THE TASK – Copy exactly the lines of the data below that run from the line holding "HSEsol gives MnI2" through the line holding "PBE predicts that Nb2Se5", both ends included.

INPUT FOR THIS TASK –
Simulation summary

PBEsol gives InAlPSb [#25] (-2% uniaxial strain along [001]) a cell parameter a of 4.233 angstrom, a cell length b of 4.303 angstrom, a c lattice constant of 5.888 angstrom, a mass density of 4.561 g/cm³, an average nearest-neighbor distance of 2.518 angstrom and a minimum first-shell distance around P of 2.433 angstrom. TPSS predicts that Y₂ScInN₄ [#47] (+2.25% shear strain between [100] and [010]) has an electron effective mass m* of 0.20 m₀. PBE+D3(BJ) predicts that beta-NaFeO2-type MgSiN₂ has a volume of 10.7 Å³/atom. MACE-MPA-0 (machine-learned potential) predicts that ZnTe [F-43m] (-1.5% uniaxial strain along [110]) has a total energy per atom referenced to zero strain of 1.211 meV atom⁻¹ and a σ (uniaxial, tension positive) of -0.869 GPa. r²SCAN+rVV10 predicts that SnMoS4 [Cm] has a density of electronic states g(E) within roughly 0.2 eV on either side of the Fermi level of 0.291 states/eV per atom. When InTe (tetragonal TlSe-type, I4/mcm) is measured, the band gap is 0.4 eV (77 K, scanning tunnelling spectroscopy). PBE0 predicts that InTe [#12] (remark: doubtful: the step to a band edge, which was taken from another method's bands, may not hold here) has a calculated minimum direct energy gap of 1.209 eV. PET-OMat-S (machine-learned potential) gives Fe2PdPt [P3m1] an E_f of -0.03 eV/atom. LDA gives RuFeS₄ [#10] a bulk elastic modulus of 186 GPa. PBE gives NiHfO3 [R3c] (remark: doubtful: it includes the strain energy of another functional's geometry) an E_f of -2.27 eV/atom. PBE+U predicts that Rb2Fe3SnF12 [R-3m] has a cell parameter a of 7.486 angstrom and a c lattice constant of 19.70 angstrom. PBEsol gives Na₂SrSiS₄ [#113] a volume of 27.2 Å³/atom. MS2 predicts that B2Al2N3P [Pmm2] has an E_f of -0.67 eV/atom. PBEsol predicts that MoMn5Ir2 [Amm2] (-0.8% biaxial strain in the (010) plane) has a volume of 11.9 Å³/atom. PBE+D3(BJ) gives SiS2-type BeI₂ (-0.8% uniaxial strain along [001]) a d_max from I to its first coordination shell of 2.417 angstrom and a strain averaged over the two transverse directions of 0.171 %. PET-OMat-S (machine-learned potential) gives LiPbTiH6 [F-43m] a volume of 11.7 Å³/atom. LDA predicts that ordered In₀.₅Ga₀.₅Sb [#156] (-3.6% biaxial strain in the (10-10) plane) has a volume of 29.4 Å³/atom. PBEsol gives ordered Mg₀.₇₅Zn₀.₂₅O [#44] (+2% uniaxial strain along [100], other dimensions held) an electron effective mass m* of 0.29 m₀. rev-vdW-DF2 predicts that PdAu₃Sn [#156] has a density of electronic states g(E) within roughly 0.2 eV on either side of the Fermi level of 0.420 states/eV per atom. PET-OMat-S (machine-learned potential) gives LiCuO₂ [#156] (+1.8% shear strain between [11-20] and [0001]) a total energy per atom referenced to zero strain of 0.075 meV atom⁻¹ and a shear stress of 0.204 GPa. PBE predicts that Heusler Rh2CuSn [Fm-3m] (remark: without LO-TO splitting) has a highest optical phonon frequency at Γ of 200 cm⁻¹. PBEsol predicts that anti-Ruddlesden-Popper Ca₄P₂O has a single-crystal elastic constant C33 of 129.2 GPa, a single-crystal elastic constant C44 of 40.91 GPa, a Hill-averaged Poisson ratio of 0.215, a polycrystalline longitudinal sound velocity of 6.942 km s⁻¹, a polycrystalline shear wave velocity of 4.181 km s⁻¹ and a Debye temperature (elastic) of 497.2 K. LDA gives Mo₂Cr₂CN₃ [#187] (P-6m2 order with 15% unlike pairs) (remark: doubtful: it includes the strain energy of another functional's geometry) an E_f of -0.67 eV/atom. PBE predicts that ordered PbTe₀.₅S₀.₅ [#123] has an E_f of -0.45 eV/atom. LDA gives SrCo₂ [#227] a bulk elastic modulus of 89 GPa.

--

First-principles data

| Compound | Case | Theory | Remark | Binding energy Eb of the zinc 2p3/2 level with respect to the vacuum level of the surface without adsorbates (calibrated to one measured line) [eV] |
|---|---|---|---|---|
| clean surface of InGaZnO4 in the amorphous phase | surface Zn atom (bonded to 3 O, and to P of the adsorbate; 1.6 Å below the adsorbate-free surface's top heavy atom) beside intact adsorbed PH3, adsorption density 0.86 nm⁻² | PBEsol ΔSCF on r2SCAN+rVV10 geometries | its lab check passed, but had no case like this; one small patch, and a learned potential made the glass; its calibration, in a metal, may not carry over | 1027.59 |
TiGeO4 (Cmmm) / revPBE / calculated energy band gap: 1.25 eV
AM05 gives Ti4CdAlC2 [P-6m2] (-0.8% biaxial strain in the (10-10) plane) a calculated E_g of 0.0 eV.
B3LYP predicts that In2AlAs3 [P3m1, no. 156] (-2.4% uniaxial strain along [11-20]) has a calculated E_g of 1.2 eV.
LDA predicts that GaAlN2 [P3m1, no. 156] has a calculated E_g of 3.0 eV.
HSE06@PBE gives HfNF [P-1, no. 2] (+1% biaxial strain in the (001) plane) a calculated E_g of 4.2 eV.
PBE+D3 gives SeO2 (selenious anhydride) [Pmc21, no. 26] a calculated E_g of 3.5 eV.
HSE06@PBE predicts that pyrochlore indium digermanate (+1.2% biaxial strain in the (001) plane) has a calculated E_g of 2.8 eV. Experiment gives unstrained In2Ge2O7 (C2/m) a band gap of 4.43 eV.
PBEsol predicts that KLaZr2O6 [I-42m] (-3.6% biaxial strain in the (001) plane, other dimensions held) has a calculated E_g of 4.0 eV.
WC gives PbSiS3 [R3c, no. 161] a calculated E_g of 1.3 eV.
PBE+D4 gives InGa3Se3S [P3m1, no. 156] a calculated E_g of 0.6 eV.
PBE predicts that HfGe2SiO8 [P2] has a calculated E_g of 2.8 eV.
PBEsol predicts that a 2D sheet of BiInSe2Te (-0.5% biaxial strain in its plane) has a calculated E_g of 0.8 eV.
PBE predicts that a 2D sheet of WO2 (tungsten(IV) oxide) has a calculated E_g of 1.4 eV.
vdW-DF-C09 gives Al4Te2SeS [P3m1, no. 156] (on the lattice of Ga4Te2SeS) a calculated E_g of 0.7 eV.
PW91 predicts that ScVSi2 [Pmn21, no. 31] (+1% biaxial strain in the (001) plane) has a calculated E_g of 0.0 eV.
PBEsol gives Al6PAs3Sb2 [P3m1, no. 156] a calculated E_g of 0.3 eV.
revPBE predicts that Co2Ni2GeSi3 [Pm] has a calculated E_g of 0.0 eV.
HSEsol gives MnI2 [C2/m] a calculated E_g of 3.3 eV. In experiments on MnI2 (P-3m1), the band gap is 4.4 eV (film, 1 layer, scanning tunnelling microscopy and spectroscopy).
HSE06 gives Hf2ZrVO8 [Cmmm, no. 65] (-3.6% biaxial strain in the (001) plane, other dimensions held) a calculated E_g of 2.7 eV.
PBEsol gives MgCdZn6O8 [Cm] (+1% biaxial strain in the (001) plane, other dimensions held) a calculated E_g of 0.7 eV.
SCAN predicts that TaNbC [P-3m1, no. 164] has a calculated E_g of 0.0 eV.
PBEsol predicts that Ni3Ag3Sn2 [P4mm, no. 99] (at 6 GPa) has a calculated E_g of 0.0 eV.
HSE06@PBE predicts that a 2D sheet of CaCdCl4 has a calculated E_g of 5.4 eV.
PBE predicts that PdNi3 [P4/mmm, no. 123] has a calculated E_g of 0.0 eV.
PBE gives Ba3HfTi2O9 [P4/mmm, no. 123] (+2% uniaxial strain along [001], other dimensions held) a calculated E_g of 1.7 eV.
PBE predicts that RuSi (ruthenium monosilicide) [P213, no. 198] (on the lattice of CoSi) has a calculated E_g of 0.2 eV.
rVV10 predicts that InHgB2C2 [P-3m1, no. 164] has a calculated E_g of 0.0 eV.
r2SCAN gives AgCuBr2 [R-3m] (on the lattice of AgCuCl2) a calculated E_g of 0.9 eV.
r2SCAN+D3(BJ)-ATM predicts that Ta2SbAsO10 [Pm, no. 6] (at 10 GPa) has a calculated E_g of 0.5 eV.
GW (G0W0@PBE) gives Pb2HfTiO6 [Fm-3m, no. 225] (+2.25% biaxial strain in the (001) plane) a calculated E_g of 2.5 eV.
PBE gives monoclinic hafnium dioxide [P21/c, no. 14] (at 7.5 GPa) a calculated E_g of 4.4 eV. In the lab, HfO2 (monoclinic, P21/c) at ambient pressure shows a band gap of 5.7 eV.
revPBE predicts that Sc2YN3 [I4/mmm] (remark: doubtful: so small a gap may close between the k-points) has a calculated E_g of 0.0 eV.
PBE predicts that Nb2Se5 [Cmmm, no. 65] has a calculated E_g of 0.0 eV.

==

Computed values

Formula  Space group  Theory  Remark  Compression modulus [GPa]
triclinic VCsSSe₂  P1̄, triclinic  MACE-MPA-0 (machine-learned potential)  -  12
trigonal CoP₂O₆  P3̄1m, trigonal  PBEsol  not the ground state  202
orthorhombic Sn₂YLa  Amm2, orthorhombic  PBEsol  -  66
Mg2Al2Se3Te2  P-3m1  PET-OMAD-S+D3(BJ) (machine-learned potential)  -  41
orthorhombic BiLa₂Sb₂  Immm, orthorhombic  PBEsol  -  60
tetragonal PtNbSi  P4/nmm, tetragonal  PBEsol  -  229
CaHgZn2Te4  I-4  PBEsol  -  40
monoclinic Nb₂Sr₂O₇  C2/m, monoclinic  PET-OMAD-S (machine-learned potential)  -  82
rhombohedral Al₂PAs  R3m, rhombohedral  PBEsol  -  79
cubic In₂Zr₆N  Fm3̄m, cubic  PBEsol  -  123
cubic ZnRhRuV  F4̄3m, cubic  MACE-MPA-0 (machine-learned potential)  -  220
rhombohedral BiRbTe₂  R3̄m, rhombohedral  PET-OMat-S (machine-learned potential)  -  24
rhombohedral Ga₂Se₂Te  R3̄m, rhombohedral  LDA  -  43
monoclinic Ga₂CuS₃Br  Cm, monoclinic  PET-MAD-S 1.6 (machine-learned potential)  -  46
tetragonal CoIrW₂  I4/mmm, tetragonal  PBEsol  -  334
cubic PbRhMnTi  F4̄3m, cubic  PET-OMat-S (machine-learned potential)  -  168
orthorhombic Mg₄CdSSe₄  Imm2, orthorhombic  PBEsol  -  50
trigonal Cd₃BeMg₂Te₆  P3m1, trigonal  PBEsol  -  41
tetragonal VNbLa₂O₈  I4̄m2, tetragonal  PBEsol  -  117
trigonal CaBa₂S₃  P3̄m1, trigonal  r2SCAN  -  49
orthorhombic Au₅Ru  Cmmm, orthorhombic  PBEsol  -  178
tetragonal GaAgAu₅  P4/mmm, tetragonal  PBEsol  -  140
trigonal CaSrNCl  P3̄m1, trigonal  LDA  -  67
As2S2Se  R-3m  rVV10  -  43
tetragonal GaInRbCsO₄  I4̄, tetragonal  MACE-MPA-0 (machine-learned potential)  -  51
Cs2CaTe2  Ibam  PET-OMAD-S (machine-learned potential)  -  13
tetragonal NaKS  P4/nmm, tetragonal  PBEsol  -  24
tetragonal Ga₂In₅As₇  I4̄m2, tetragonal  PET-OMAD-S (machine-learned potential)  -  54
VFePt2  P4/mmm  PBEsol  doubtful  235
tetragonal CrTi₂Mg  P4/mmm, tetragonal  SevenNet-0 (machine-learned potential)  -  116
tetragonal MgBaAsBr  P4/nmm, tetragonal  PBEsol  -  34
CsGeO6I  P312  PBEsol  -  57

YOUR RESPONSE –
HSEsol gives MnI2 [C2/m] a calculated E_g of 3.3 eV. In experiments on MnI2 (P-3m1), the band gap is 4.4 eV (film, 1 layer, scanning tunnelling microscopy and spectroscopy).
HSE06 gives Hf2ZrVO8 [Cmmm, no. 65] (-3.6% biaxial strain in the (001) plane, other dimensions held) a calculated E_g of 2.7 eV.
PBEsol gives MgCdZn6O8 [Cm] (+1% biaxial strain in the (001) plane, other dimensions held) a calculated E_g of 0.7 eV.
SCAN predicts that TaNbC [P-3m1, no. 164] has a calculated E_g of 0.0 eV.
PBEsol predicts that Ni3Ag3Sn2 [P4mm, no. 99] (at 6 GPa) has a calculated E_g of 0.0 eV.
HSE06@PBE predicts that a 2D sheet of CaCdCl4 has a calculated E_g of 5.4 eV.
PBE predicts that PdNi3 [P4/mmm, no. 123] has a calculated E_g of 0.0 eV.
PBE gives Ba3HfTi2O9 [P4/mmm, no. 123] (+2% uniaxial strain along [001], other dimensions held) a calculated E_g of 1.7 eV.
PBE predicts that RuSi (ruthenium monosilicide) [P213, no. 198] (on the lattice of CoSi) has a calculated E_g of 0.2 eV.
rVV10 predicts that InHgB2C2 [P-3m1, no. 164] has a calculated E_g of 0.0 eV.
r2SCAN gives AgCuBr2 [R-3m] (on the lattice of AgCuCl2) a calculated E_g of 0.9 eV.
r2SCAN+D3(BJ)-ATM predicts that Ta2SbAsO10 [Pm, no. 6] (at 10 GPa) has a calculated E_g of 0.5 eV.
GW (G0W0@PBE) gives Pb2HfTiO6 [Fm-3m, no. 225] (+2.25% biaxial strain in the (001) plane) a calculated E_g of 2.5 eV.
PBE gives monoclinic hafnium dioxide [P21/c, no. 14] (at 7.5 GPa) a calculated E_g of 4.4 eV. In the lab, HfO2 (monoclinic, P21/c) at ambient pressure shows a band gap of 5.7 eV.
revPBE predicts that Sc2YN3 [I4/mmm] (remark: doubtful: so small a gap may close between the k-points) has a calculated E_g of 0.0 eV.
PBE predicts that Nb2Se5 [Cmmm, no. 65] has a calculated E_g of 0.0 eV.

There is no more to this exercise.